Berkshire CEO and six-decade investment partner Buffett said in a statement the company “could not have been built to its present status without Charlie’s inspiration, wisdom and participation”.

After stepping back from practicing law at his own firm, Munger Tolles, Munger (pictured) went on to play an integral role in the Berkshire conglomerate that went from being a textile manufacturer to being one of the top investors in companies such as Apple and Coca Cola, as well as full owners of household names including Dairy Queen and Duracell.

Buffett previously credited his business partner for ending the ‘cigar butt’ investing strategy he learned from famous value investor Benjamin Graham, which involved buying companies at bargain prices for ‘free puffs’.

“[Charlie’s] most important architectural feat was the design of today’s Berkshire,” he said.  

“The blueprint he gave me was simple: Forget what you know about buying fair businesses at wonderful prices; instead, buy wonderful businesses at fair prices.”

Munger on passive 

In his later years, the Berkshire heavyweight was also outspoken about the growth of the passive investment industry and its merits and shortcomings versus active management. 

In February, Munger said active managers live in “extreme denial” about lagging index returns and added charging high fees for underperformance is “moral depravity”.

“If you want an example of denial affecting things, take the world of investment management. How many managers are going to beat the indexes, all costs considered? Maybe 5% consistently beat the averages; everybody else is living in a state of extreme denial.

“[Active managers] are used to charging big fees for stuff that is not doing their clients any good. It is a deep moral depravity.”

He added another issue in the US is finding ‘good businesses’ before everybody else does, with a ‘great business’ often trading at 25 to 35 times earnings.

“Some people get good at it but not many. I think 95% of the people working as professional asset managers in America, I would not want working for me. I think it is that hard, you have to be in the top 5%.
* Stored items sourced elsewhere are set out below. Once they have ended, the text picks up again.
Properties predicted by machine learning for materials that may not exist

According to ML-hybrid DFT (HSE06), KTcO2Cl4 (space group P21/c, No. 14) has a predicted band gap of 2.5 eV.

According to an ML model of the study of adsorption in HSE06+D4 (starting from r2SCAN's structures), Ge6N5(1 0 -1) surface (space group C2/m, No. 12) has an adsorption energy of S by HSE06+D4 of -0.7 eV.

At the ML-DFT (r2SCAN) level, a neutral Rh vacancy in Y4Rh3Pt9 (space group Pm-3m) (Rh-rich) shows a defect formation energy of 0.8 eV.

According to ML-DFT (r2SCAN), MgTiMoO6 (space group Cccm) has a mean electron mass of 1.8 electron masses.

At the ML-r2SCAN+rVV10 with HSE06 band edges level, P63/mmc Hf(0001) on P63/mmc Zr2N2S(0001) (remark: this method failed a lab check) shows an electron barrier of -0.3 eV.

According to ML-r2SCAN with HSE06 band edges, CaMg2 on diamond(001) (remark: this method failed a lab check) has an electron barrier of 4.4 eV.

According to ML-r2SCAN+rVV10, bilayer NaOH (remark: this method failed a lab check) has a work of separation of 0.38 J/m².

According to ML-r2SCAN+rVV10 with HSE06 band edges, P63/mmc WSe2(0001) on I-42d CuInS2(110) has a valence offset (film less substrate) of 0.5 eV.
{"formula": "InP0.875Sb0.125/In0.0625Al0.75Ga0.1875Sb heterojunction grown on GaSb(001)", "xc": "ML-HSE06 + SOC", "remark": "this method failed a lab check", "electron barrier from the first layer into the second [eV]": 1.03}
{"formula": "In0.375Ga0.625As/In0.9375Al0.0625P heterojunction grown on InP(001)", "xc": "ML-HSE06 + SOC", "remark": "this method failed a lab check", "electron barrier from the first layer into the second [eV]": 0.38}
## K2W2O7 (space group P21/c), at 300 K
ML-DFT (r2SCAN) results
lattice thermal conductivity in 100 nm grains: 1.85 W/(m K)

Estimates, from a fitted model

# ML-estimated bulk modulus [GPa]; ML-estimated formation enthalpy [eV/at.]; ML-estimated Young modulus [GPa]
TiC0.735O0.245 | 244 -1.49 418
ZnSe₂O₇ | 40.0 -0.95 62
Ca₂NiTe₄S₁₀Cl₂ | 26.1 -0.64 34.4
Ta0.3Cr0.7O2 | 209 -2.51 268
SbNiTe₂ | 55 -0.24 74
Nd₀.₁₅La₂.₈₅CuNaMnO₈ | 128 -2.80 159
NiH2CrO5 | 56 -1.37 80
ZnAs₃Ru₃S₅ | 105 -0.53 141
Ti₀.₉₅Mo₀.₀₅B₁.₉₇ (P6/mmm) | 251 -1.08 577
Cu₂.₂₄₉Fe₆.₇₄₇Pd₁.₀₄Sn₂.₉₆₄ | 126 -0.07 137
EuAl₂Ti₂Si₄ | 106 -0.58 181
LuBiO3 | 87 -2.52 117
F (Im-3m) | 3.93 -0.18 8.9
Sn(Ta₃S₄)₂ | 113 -1.07 137
Ni₂₃N₆ | 195 0.04 192
Sr₀.₀₈Ba₀.₉₂O | 75 -2.87 94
Estimates, from a fitted model

compound | ML-estimated elastic constant c44 [GPa]
Sc3Fe2P3S14 | 14.4
Cu0.88Sb0.12 (Fm-3m) | 61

“What is not difficult is to buy an index fund and sit on your ass. That is the great default position. We have just put in a 401k plan for the Daily Journal Corporation. What are the investment options for the [employees]? Zero. It is all index funds,” he said. 

The new guard of corporate power 

However, the investing merits of passive fund issuers has been accompanied by a growth in their influence, a dynamic Munger decried when asset managers increasingly pursue corporate governance goals beyond fiduciary duties. 

“It is a very serious issue because it is an enormous amount of power,” he said. “For a while, these index funds got to feel like they were suddenly made godlike, to clean up the world.” 

“I have no feeling that anyone at Vanguard or Larry Fink’s operation has any special genius on how American corporations ought to be run. To the extent that they ask Berkshire Hathaway to do this or that, I wish they would stop.”

As in investing, so too in life, Munger said the key to success and longevity is “simple”. 

“You do not have a lot of envy, you do not have a lot of resentment, you do not overspend your income, you stay cheerful in spite of your troubles, you deal with reliable people and you do what you are supposed to. All these simple rules work so well to make your life better and they are so trite.”